Soft and Gooey Cinnamon Rolls: The Best Cinnamon Roll Recipe

ingredients for gooey cinnamon rolls:

I have been testing and retesting this cinnamon roll recipe for 7 years now, and I feel like I am always learning something new. This is my current favorite version of the rolls, and I love how each of the ingredients inside brings so much to plate - literally.

  • Flour. I prefer to use all-purpose flour for this recipe, but if you want even softer rolls then you could substitute about half of the flour for a pastry flour!

  • Active Dry Yeast. Active dry yeast is used in this recipe for a quick rise. This always give me the best results.

  • Buttermilk. Buttermilk is one of the true heroes in this recipes, giving the rolls a slight tang and an incredibly soft texture.

  • Eggs. Eggs enrich the dough, give them a beautiful color, and an incredibly deep flavor.

  • Butter. You will want to use real butter to make these rolls. My original recipe used vegetable oil, and butter truly changes everything about the final dough. It’s rich and sweet and perfectly soft and spongey.

Soft and Gooey Cinnamon Rolls: The Best Cinnamon Roll Recipe

tips for making super soft dough:

One of the most frequently asked questions I receive is how I make my doughs look so soft. The secret, for me anyway, is to really watch the dough and stop adding flour.

WHAT IS EXPECTED:
According to the cinnamon roll recipe text, which ingredient did the original version use before real butter took its place?

DATA SEGMENT:
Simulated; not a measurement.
{"formula": "CaSnO3", "space_group": "R-3", "property": "point defect", "of": {"defect": "Cr on Sn's site"}, "method": {"name": "r²SCAN supercell at one k-point, searched from several starting structures in PBEsol, corrected for its size, and set against HSE06's band edges", "program": "VASP 6.6.1, with our DFT code for the band edges and the permittivity, and pydefect 0.10.1 for the correction", "known_error": "Twenty-nine levels of Ti to Cu, nearly all in tetrahedral semiconductors, were 0.2 eV from measured ones on average, but both in gaps of over 3.5 eV were 0.8 too high; formation energies were 0.5 eV off for Schottky and Frenkel pairs, nearly all in halides, and a like calculation of neutral oxygen vacancies was 0.8 eV off."}, "notes": ["The remaining notes are on the crystal's structure and ground state.", "A real form can lie above another if it is made at high pressure or temperature. DFT can also misrank two forms, as r²SCAN puts rutile above anatase, and hcp Co above bcc.", "The gap in r²SCAN is typically 20 to 30% too narrow, by our tests."], "caution": "Some of these results are doubtful; see the notes after them.", "structure": {"cell": {"a": 5.502, "c": 15.3}, "sites": [["Ca", "6c", 0, 0, 0.1376], ["Sn", "6c", 0, 0, 0.3456], ["O", "18f", 0.0195, 0.3885, 0.924]], "relaxed_in": "r²SCAN", "starting_structure": "a measured one from the Crystallography Open Database"}, "values": {"host_band_gap_eV": 4.79, "stable_charges": [2, 1, 0, -1], "transition_levels": [{"charges": "+2/+1", "above_valence_band_eV": 1.19, "below_conduction_band_eV": 3.6}, {"charges": "+1/0", "above_valence_band_eV": 1.91, "below_conduction_band_eV": 2.89}, {"charges": "0/-1", "above_valence_band_eV": 2.93, "below_conduction_band_eV": 1.87}], "formation_energy_with_fermi_level_at_valence_band_top_eV": {"+2": -2.22, "+1": -1.03, "0": 0.88, "-1": 3.8}, "formation_energy_with_fermi_level_in_mid_gap_eV": 0.88, "growth_for_these_energies": {"favours_the_defect": "most", "chemical_potentials_from_elements_at_0_K_eV": {"Cr": -3.91, "Sn": -2.69}, "in_equilibrium_with": ["solid Ca₂SnO₄ from the Materials Project", "solid CaCrO₄ from the Materials Project", "solid CaCr₂O₄ from the Materials Project"]}, "unpaired_electrons": {"+2": 0, "+1": 1, "0": 2, "-1": 3}, "capture_of_a_carrier": {"charge_before": 1, "captures": "electron", "zero_phonon_line_eV": 2.89, "relaxation_energy_eV": 1.07, "mean_phonon_energy_meV": 75, "huang_rhys_factor": 14.4, "classical_barrier_to_nonradiative_capture_eV": 0.76, "emission_peak_if_radiative_eV": 1.81, "emission_width_at_300_K_eV": 0.71}}, "ground_state": {"method": "r²SCAN", "program": "our DFT code", "energy_above_hull_meV_per_atom": 13, "magnetic_order": "none"}, "notes_on_the_results": {"notes": ["Charges from +2 to −2 were calculated, in a supercell of 60 atoms whose images lie 9.8 Å apart. There, at one mean-value k-point, away from Γ, VASP relaxed 29 defect structures with PBEsol, and then, with r²SCAN, the best at each charge that the defect held. A relaxation stops, often at its first step in the second functional, once it is predicted to gain under 4 meV more in the first or 8 meV in the second, and that gain is counted. One that runs out of steps may have up to 50 meV left. The size correction (after Kumagai and Oba) uses a static permittivity of 10.1.", "Aligned by the mean electrostatic potential, HSE06's valence-band top lies 0.77 eV below r²SCAN's, and its conduction-band bottom 0.23 eV above r²SCAN's, whose gap is 3.80 eV with the supercell's settings. These values leave out spin–orbit coupling, which hardly changes the ground state's gap. Unless it is said below, a deep level stays put while those edges move, so its depth changes by that edge's shift.", "At a charge of +2, it has 6 O at 1.72 to 2.02 Å, where Sn had 6 O at 2.06 to 2.12 Å. At a charge of +1, with one unpaired electron and 81% of the atoms' spin on one Cr, it has 6 O at 1.73 to 2.10 Å, where Sn had 6 O at 2.06 to 2.12 Å. At a charge of 0, with two unpaired electrons and 91% of the atoms' spin on one Cr, it has 6 O at 1.84 to 2.10 Å, where Sn had 6 O at 2.06 to 2.12 Å. At a charge of −1, with three unpaired electrons and 97% of the atoms' spin on one Cr, it has 6 O at 2.01 to 2.04 Å, where Sn had 6 O at 2.06 to 2.12 Å.", "At a charge of +1 the defect can capture an electron from the conduction-band bottom, which frees 2.89 eV. The atoms then move, by 1.8 amu^½ Å in mass-weighted distance, and give 1.07 eV to phonons, so the emission peaks at 1.81 eV. Of that relaxation, 0.38 eV is the correction for the cell's size, mostly for the ions' polarisation beyond it. The motion and its forces are only those within the cell. By the forces that set off that motion, the phonons' mean energy is 75 meV, and so the Huang–Rhys factor is 14. That makes the band 0.67 eV wide at half its height in the cold, and 0.71 eV at 300 K. The two states' parabolas cross 0.76 eV up, which is the classical barrier to capture without light. Any error in HSE06's gap passes into these energies. Stiff modes rule the phonons' mean energy, so the Huang–Rhys factor is a lower bound. This isn't the light of a transition within Cr's own d or f shells, which wasn't calculated. In our tests in GaN, this method's emission peaks were 0.15 to 0.9 eV too low.", "At a charge of 0 and −2 at least one starting structure didn't settle, or rearranged the whole cell, and is left out. Where Cr has a partly filled d or f shell, its levels are less sure, since r²SCAN misplaces such a shell.", "With the Fermi level at the valence-band top, the formation energy is 12.26 eV at a charge of −2. By these runs that charge is never stable, and in a larger cell the defect may not keep it.", "O₂ is taken as no richer than at 1000 K and 1 bar, and all else is at 0 K. With the Fermi level less than 1.11 eV above the valence-band top, or less than 0.99 eV below the conduction-band bottom, its energy is below zero, so it would form until it had pushed the Fermi level back.", "Only the nearest neighbours are listed, so longer bonds may be left out. HSE06 often makes so wide a gap too narrow, by a few tenths of an eV or, in the widest, by over 2 eV, so levels may lie further from one edge or both than is given, and one just inside the true gap may be missed. The edges' error also passes into the formation energies of charged states, and of those with a shallow or localised carrier.", "The remaining notes are on the crystal's structure and ground state.", "The crystal lies 13 meV per atom above another structure of this formula, a measured one (COD 9015404) in space group Pnma."]}, "run_times": {"this_property": ["Our DFT code, HSE06 single point with band energies (10 atoms, 50 k-points, bands at 2 k-points): 24 s on 16 vCPUs (AMD EPYC).", "Our DFT code, r²SCAN single point with band energies (10 atoms, 196 k-points, bands at 4 k-points): 8 s on 4 vCPUs (AMD EPYC).", "Our DFT code, r²SCAN DFPT Γ-point phonons, permittivity and Born charges with their ground state (10 atoms, 4×4×4 k-mesh, further k-points of its own for the field's response): 13 s on 16 vCPUs (AMD EPYC).", "pydefect, finite-size charge corrections, 21 runs: 1 to 3 s each on 4 vCPUs (AMD EPYC), summing to 43 s.", "Its runs, timed or not, include those on the perfect crystal, and any on an element, but not those behind its hull of competing phases."]}}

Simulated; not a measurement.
{"formula": "Ag3Sn0.5Sb0.5", "space_group": "Pmmn", "property": "random alloy", "of": {"alloy": "Ag3Sn1-xSbx", "x": 0.5}, "method": {"name": "r²SCAN on a special quasirandom cell of 64 atoms, at 0 K and without the entropy of mixing", "program": "The DFT code, and icet 4.0 for the arrangement", "known_error": "We have no test on such alloys, and in our tests on eight alloys of two metals, the mixing energy missed the measured or fitted one by 17 meV per atom on average, and by 48 in Cu–Au."}, "notes": ["Neither end member was found to have moments, and the cell was calculated without spin.", "The distances are means over each shared site's 12 nearest atoms.", "The formation energy is relative to fcc Ag, rhombohedral Sb and grey Sn.", "r²SCAN puts grey tin, the reference for Sn, about 0.1 eV per atom too far below white tin, the metal (against the real difference in Mehl et al., arXiv:2010.07168). So a metal's formation energy can be about 0.1 eV too high for each Sn atom, as our fit to measured intermetallics also finds, with a wide scatter. That changes its energy above the hull only where elemental Sn is a competing phase."], "structure": {"origin_choice": 2, "cell": {"a": 4.811, "b": 6.056, "c": 5.256}, "sites": [["Ag", "2a", 0.25, 0.25, 0.1751], ["Ag", "4e", 0.25, 0.0009, 0.6598], [{"Sn": 0.5, "Sb": 0.5}, "2b", 0.25, 0.75, 0.1687]], "relaxed_in": "r²SCAN", "starting_structure": "one between the relaxed Ag3Sn and Ag3Sb, both begun in the structure of Ag3Sn, which is a measured one from the Crystallography Open Database"}, "values": {"mixing_energy_meV_per_atom": -1.4, "interaction_parameter_eV_per_shared_site": -0.023, "formation_energy_eV_per_atom": 0.03, "density_g_per_cm3": 9.62, "volume_Å3_per_atom": 19.14, "volume_above_vegards_law_percent": 0.0, "mean_nearest_neighbour_distances_Å": {"Ag–Sn": 3.0, "Ag–Sb": 3.03}}, "ground_state": {"method": "r²SCAN", "program": "dft", "energy_above_hull_meV_per_atom": 35}, "notes_on_the_results": {"notes": ["Among measured and predicted phases the hull is of Ag and SnSb (C2/m), and lies 36 meV per atom below the end members in this structure, from which the mixing energy is taken.", "The mixing energy takes the end members on their usual meshes, and would be −0.8 meV per atom with them on the cell's own k-points. In our tests on small cells of metals, the k-points left errors of up to 4 meV per atom in the mixing energy.", "The structure is the supercell's average, in Ag3Sn's symmetry, and the atoms lie up to 0.05 Å from its sites. A learned potential took the relaxation's first steps, and DFT finished it.", "Another structure of this formula, one from the Materials Project in space group Pmm2, lies 1 meV per atom above the crystal, which counts as a tie, and has nearly the same volume."]}, "run_times": {"this_property": ["r²SCAN single point, 5 runs (8 atoms): from 6 s (200 k-points, light settings) to 15 s (200 k-points, spin-polarised, light settings) on 4 vCPUs, summing to 52 s.", "r²SCAN relaxation (8 atoms, 252 k-points, 6 steps): 12 s on 16 vCPUs (Intel Xeon).", "r²SCAN relaxation (8 atoms, 560 k-points, 5 steps): 16 s on 4 vCPUs (AMD EPYC 9R05).", "r²SCAN single point with band energies (8 atoms, 300 k-points, bands at 270 k-points): 24 s on 4 vCPUs (Intel Xeon Platinum 8375C).", "r²SCAN single point with density of states (8 atoms, 128 k-points, 1,024-point k-mesh for the density of states): 31 s on 4 vCPUs (Intel Xeon Platinum 8259CL).", "r²SCAN+SOC single point with density of states (8 atoms, 128 k-points, 1,024-point k-mesh for the density of states): 26 s on 16 vCPUs (Intel Xeon).", "The learned potential PET-MAD, first guess at the structure, which DFT may not use (8 atoms): 14 s on 4 vCPUs (AMD EPYC).", "r²SCAN single point, 5 runs (8 atoms): from 9 s (200 k-points, light settings) to 22 s (560 k-points) on 4 vCPUs (AMD EPYC), summing to 65 s.", "r²SCAN single point, 3 runs: from 22 s (8 atoms, 640 k-points) to 4.7 min (64 atoms, 80 k-points) on 16 vCPUs (AMD EPYC), summing to 5.5 min.", "r²SCAN relaxation, 2 runs: 8 s (8 atoms, 240 k-points, 5 steps) and 4.4 min (64 atoms, 36 k-points, 4 steps) on 16 vCPUs (AMD EPYC).", "r²SCAN single point with band energies, 2 runs (8 atoms, 300 k-points): 13 s (bands at 255 k-points) and 20 s (bands at 800 k-points) on 16 vCPUs (AMD EPYC).", "r²SCAN single point with band energies, 2 runs (8 atoms, 300 k-points): 12 s (bands at 31 k-points) and 14 s (bands at 48 k-points) on 4 vCPUs (AMD EPYC).", "The learned potential PET-MAD, relaxations of the shaken end members, with the choice of their supercell (64 atoms): 25 s on 4 vCPUs (AMD EPYC).", "icet and the learned potential PET-MAD, search for a special quasirandom structure, and its relaxation to start DFT from (64 atoms): 34 s on 4 vCPUs (AMD EPYC).", "Together these used 3.3 vCPU-hours.", "Of these, the runs added for a random alloy's supercell (methods run: r²SCAN, a learned potential) used 3.2 vCPU-hours.", "A calculation may also rest on runs that weren't added for it.", "Its runs, timed or not, include those on its pure end members."]}}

WORKED SOLUTION:
Vegetable oil.